A analysis of monthly gasoline imports in 2023 revealed that 2.09 billion were brought in January, fell to 1.99 billion in February, surged to 2.29 billion in March, 1.91 billion in April, and 2.01 billion in May.

The figure was 1.64 billion in June, 1.45 billion in July, 1.09 billion in August, 1.21 billion in September, 1.16 billion in October, 1.55 billion in November, and 1.88 billion in December. These numbers demonstrate the impact of subsidy reduction on the volume of petrol imported into the country.

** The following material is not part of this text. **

["Al", 0.6416, 0.5161, 0.3846], ["O", 0.5681, 0.8161, 0.378], ["O", 0.0974, 0.4991, 0.6447], ["Al", 0.8056, 0.8443, 0.8386], ["O", 0.2689, 0.7554, 0.8085], ["O", 0.227, 0.3316, 0.3713], ["O", 0.6386, 0.3784, 0.4171], ["O", 0.0059, 0.6088, 0.8672], ["O", 0.912, 0.2774, 0.7126], ["Al", 0.1057, 0.3848, 0.3753], ["O", 0.2189, 0.8145, 0.3611], ["Al", 0.4398, 0.8099, 0.5782], ["O", 0.4485, 0.8791, 0.5168], ["O", 0.8018, 0.9923, 0.6796], ["O", 0.6997, 0.415, 0.5525], ["Al", 0.4116, 0.2799, 0.7983], ["Sc", 0.7436, 0.0637, 0.6177], ["Sc", 0.8913, 0.551, 0.2947], ["Al", 0.5076, 0.8483, 0.6902], ["O", 0.6724, 0.129, 0.5352], ["Sc", 0.3866, 0.9691, 0.8127], ["O", 0.6456, 0.2509, 0.7196], ["Sc", 0.5244, 0.1725, 0.3886], ["Al", 0.2266, 0.1562, 0.7147], ["O", 0.3597, 0.5882, 0.4508], ["Al", 0.0747, 0.1175, 0.615], ["O", 0.7465, 0.6667, 0.8346], ["O", 0.172, 0.5594, 0.3606], ["Al", 0.7926, 0.3823, 0.4074], ["O", 0.9598, 0.2222, 0.5257], ["Al", 0.1314, 0.7084, 0.5409], ["O", 0.8476, 0.3419, 0.2734], ["O", 0.9022, 0.6025, 0.4694], ["O", 0.3292, 0.1247, 0.4033], ["O", 0.5322, 0.9348, 0.629], ["O", 0.734, 0.9103, 0.5825], ["O", 0.4966, 0.2102, 0.6215], ["Al", 0.7497, 0.577, 0.7006], ["O", 0.1305, 0.0292, 0.3452], ["O", 0.0191, 0.8179, 0.4124], ["Al", 0.8857, 0.7416, 0.4576], ["O", 0.9958, 0.5356, 0.5536], ["O", 0.1814, 0.6675, 0.4783], ["Sc", 0.0766, 0.67, 0.4109], ["O", 0.0488, 0.1185, 0.4344], ["O", 0.5112, 0.9196, 0.752], ["Al", 0.3695, 0.5133, 0.5867], ["Sc", 0.9014, 0.1008, 0.7438], ["O", 0.102, 0.8409, 0.5357], ["O", 0.1756, 0.9143, 0.8361], ["O", 0.8638, 0.8337, 0.5082], ["O", 0.1235, 0.1135, 0.5444], ["Sc", 0.6806, 0.2185, 0.8061], ["O", 0.7625, 0.0905, 0.7945], ["O", 0.7998, 0.602, 0.2298], ["O", 0.8529, 0.7514, 0.6879], ["Al", 0.7798, 0.8362, 0.6438], ["Al", 0.4833, 0.5879, 0.7019], ["O", 0.5404, 0.9954, 0.8512], ["O", 0.4817, 0.4374, 0.8262], ["Al", 0.6247, 0.4965, 0.5883], ["O", 0.9622, 0.9402, 0.6138], ["Al", 0.9744, 0.88, 0.3553], ["O", 0.7191, 0.2417, 0.3658], ["O", 0.1246, 0.523, 0.7504], ["O", 0.4814, 0.6827, 0.5668], ["Sc", 0.4644, 0.7989, 0.4441], ["O", 0.2799, 0.2999, 0.4671], ["Al", 0.1063, 0.2313, 0.4906], ["O", 0.2369, 0.1679, 0.7966], ["Al", 0.1102, 0.7402, 0.827], ["Al", 0.2599, 0.9867, 0.3564], ["Al", 0.2053, 0.1752, 0.3993], ["Sc", 0.0218, 0.3791, 0.5827], ["Al", 0.1115, 0.001, 0.7993], ["O", 0.1009, 0.2025, 0.7226], ["O", 0.6336, 0.4561, 0.6552], ["Al", 0.814, 0.185, 0.4902], ["Al", 0.0284, 0.8058, 0.7057], ["O", 0.7724, 0.2673, 0.6187], ["Sc", 0.348, 0.2061, 0.5701], ["Al", 0.795, 0.1947, 0.3168], ["O", 0.3488, 0.4904, 0.6572], ["Al", 0.5089, 0.0448, 0.4994], ["O", 0.94, 0.9596, 0.7978], ["O", 0.0992, 0.7546, 0.6591], ["O", 0.4103, 0.794, 0.2934], ["Al", 0.85, 0.4765, 0.5153], ["O", 0.8517, 0.9238, 0.3766], ["O", 0.3297, 0.7259, 0.694], ["O", 0.6568, 0.7573, 0.2833], ["O", 0.7826, 0.0753, 0.4401], ["Al", 0.7474, 0.6776, 0.2821], ["O", 0.7428, 0.3177, 0.8815], ["Al", 0.1891, 0.6758, 0.6509], ["Al", 0.9051, 0.0906, 0.3978], ["O", 0.64, 0.7949, 0.8132], ["O", 0.1332, 0.9737, 0.7291], ["Al", 0.3522, 0.4413, 0.4218], ["Al", 0.9181, 0.4338, 0.8654], ["Sc", 0.1165, 0.3748, 0.6955], ["Al", 0.2925, 0.657, 0.7611], ["O", 0.4147, 0.6038, 0.7641], ["Al", 0.5347, 0.2868, 0.6837], ["O", 0.0163, 0.7031, 0.765], ["O", 0.6275, 0.7941, 0.4744], ["O", 0.5008, 0.019, 0.4319], ["O", 0.0006, 0.3513, 0.8874], ["O", 0.86, 0.4039, 0.7981], ["O", 0.8564, 0.5001, 0.7017], ["Al", 0.208, 0.5273, 0.4842], ["O", 0.0965, 0.3832, 0.4475], ["Al", 0.6151, 0.9345, 0.8069], ["O", 0.6948, 0.0288, 0.3], ["O", 0.7071, 0.6721, 0.5866], ["Al", 0.2486, 0.7031, 0.3171], ["O", 0.9203, 0.5161, 0.3715], ["O", 0.7059, 0.528, 0.3209], ["O", 0.614, 0.5714, 0.737], ["Al", 0.9717, 0.5294, 0.7549], ["O", 0.1051, 0.648, 0.2719], ["Al", 0.6968, 0.8051, 0.4098], ["Al", 0.5837, 0.8515, 0.3067], ["O", 0.0292, 0.2384, 0.6266], ["O", 0.4164, 0.0591, 0.321], ["O", 0.4687, 0.1591, 0.5272], ["O", 0.2332, 0.1586, 0.641], ["Al", 0.8011, 0.3253, 0.6862], ["O", 0.405, 0.2722, 0.724], ["Al", 0.5682, 0.6021, 0.8025], ["O", 0.2153, 0.4566, 0.5475], ["O", 0.828, 0.3429, 0.4721], ["O", 0.9516, 0.2327, 0.3533], ["O", 0.2616, 0.7295, 0.5869], ["O", 0.5912, 0.7527, 0.6762], ["Al", 0.6801, 0.7749, 0.5383], ["O", 0.4495, 0.4155, 0.571], ["O", 0.4844, 0.1759, 0.8091], ["O", 0.7419, 0.6778, 0.4163], ["Al", 0.6244, 0.2382, 0.574], ["O", 0.9184, 0.7592, 0.3061], ["O", 0.8287, 0.9131, 0.9007], ["H", 0.8579, 0.3284, 0.2362], ["H", 0.4406, 0.9979, 0.3036], ["H", 0.7284, 0.5258, 0.211], ["H", 0.1239, 0.6938, 0.2381], ["H", 0.8855, 0.0092, 0.9041], ["H", 0.7122, 0.2686, 0.9143], ["H", 0.0971, 0.397, 0.8899], ["H", 0.7801, 0.6127, 0.8504]]}, "definitions": "The barrier for holes is the channel's valence edge less the insulator's, and that for electrons is the insulator's conduction edge less the channel's. By our own rule, the glass's valence edge passes over one filled level for every 20 anions, which in oxides usually puts it 0.2 to 0.7 eV under the highest, and with nitrogen can put it further. Its conduction edge passes over up to as many empty levels that are spread over fewer than ten atoms.", "run_times": ["r²SCAN and HSE06 on the channel in our DFT code, 2 runs (3 to 12 atoms): 24 to 45 s each on 16 vCPUs (AMD EPYC, Intel Xeon).", "melt, quench and vibrations of the glass with PET-MAD, 6 runs (125 atoms): 2,991 to 3,122 s each on 4 vCPUs (AMD EPYC).", "r²SCAN relaxation of the glass in our DFT code, 6 runs (125 atoms): 108 to 453 s each on 16 vCPUs (AMD EPYC, Intel Xeon).", "levels of the glass in our DFT code, once with HSE06 and twice with dielectric-dependent PBE0, 6 runs (125 atoms): 178 to 411 s each on 16 vCPUs (AMD EPYC, Intel Xeon).", "melt and quench of the film with PET-MAD, 16 runs (152 atoms): 2,308 to 3,425 s each on 4 vCPUs (AMD EPYC).", "relaxation of the sheet on the film with PET-MAD and D3, 16 runs (188 atoms): 581 to 938 s each on 4 vCPUs (AMD EPYC).", "r²SCAN+rVV10 relaxation of the stack in our DFT code, 16 runs (188 atoms): 78 to 265 s each on 16 vCPUs (AMD EPYC, Intel Xeon)."]}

Similarly, the bureau reported that the volume of Automotive Gas Oil, generally known as diesel, imported into Nigeria increased to 4.94 billion litres in 2023 from four billion litres in 2022. The statistics also showed that 109.39 million litres of AGO was locally produced in 2023, representing a 6.76 per cent rise from 102.47 million litres produced in 2022.

“About 69.71 million litres of Household Kerosene were locally produced in 2023 compared to 44.68 million litres in 2022, indicating a growth rate of 56.02 per cent over the period.

“For Automotive Gas Oil, 109.39 million litres were locally produced in 2023, when compared to 102.47 million litres reported in 2022. This represents a 6.76 per cent growth rate.

“Also, 4.94 billion litres of Automotive Gas Oil were imported in 2023, indicating an increase of 23.66 per cent compared to four billion litres in the previous year,” It added.

President Tinubu said in his inauguration speech on May 29 that the petrol price subsidy would be removed completely. Shortly after, petrol prices skyrocketed across Nigeria, with some stations selling PMS for as much as N700 per litre.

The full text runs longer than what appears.